## [Passage for review]
__________
By: Ana Marie Cox, The Guardian, June 16, 2014
“Politicking With Matters Of National Security”: From ‘Grand Old’ To ‘Shameless New’, Trading National Security For Political Gain
One would think that on the weekend of the 70th anniversary of the invasion of Normandy – a day on which almost 10,000 fathers, brothers, and sons of our greatest generation were killed as they began the liberation of Europe – the Republican political establishment would at least press “pause” on partisan attacks that use our men and women in uniform as political pawns. Even Vladimir Putin, bogeyman du jour, paused his nationalist rants to recognize the occasion.
Rather than stopping to consider those who have made the ultimate sacrifice, supporters of New York State Republican gubernatorial candidate Robert Astorino launched an ad that used the graves of U.S. soldiers as a backdrop and urged viewers “to honor their sacrifice” and “remove tyrants,” with the latter message plastered over pictures of Democratic governor Andrew Cuomo. Instead of commemorating an epic struggle between fundamentally good and evil forces, Astorino’s supporters ran with the much simpler message that Cuomo is a modern-day Mussolini or Hitler.
This is, however, not an isolated event. The GOP establishment – both elected members and their media arms – have been on a roll of politicking with matters of national security of late. This circus detracts from critical policy discussions and legitimate critiques.
__________
## [Task instructions]
According to the article on politicking with matters of national security, what did the ad launched by supporters of Robert Astorino use as a backdrop?

## [Collected data]
__________
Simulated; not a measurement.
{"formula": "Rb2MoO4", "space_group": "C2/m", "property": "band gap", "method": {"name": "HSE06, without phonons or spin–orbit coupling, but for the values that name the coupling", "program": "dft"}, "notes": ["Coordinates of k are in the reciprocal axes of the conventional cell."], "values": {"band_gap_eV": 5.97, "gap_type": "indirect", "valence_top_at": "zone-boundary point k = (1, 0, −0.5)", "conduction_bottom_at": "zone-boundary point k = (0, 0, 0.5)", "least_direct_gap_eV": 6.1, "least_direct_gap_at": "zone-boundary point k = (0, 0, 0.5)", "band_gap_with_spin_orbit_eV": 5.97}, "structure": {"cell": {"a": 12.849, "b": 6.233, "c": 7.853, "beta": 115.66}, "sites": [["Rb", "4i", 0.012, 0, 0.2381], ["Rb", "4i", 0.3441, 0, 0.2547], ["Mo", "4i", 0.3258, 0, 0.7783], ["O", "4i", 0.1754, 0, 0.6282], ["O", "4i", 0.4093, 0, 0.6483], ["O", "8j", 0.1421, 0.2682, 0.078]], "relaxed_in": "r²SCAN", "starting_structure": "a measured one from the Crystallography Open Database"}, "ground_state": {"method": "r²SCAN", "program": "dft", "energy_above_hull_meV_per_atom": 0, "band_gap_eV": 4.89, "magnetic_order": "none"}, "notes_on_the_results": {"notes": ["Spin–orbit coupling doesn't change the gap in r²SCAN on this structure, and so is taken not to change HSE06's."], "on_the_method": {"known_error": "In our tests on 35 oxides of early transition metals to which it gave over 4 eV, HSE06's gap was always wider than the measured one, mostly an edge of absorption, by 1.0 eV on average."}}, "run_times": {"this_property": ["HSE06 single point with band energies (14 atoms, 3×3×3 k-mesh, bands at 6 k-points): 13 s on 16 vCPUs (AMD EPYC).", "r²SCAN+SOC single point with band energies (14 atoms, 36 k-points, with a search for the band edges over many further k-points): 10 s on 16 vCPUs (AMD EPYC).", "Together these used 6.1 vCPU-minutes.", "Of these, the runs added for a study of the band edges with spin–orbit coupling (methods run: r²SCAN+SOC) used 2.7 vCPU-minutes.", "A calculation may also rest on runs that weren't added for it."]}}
__________
## [Task output]
The graves of U.S. soldiers.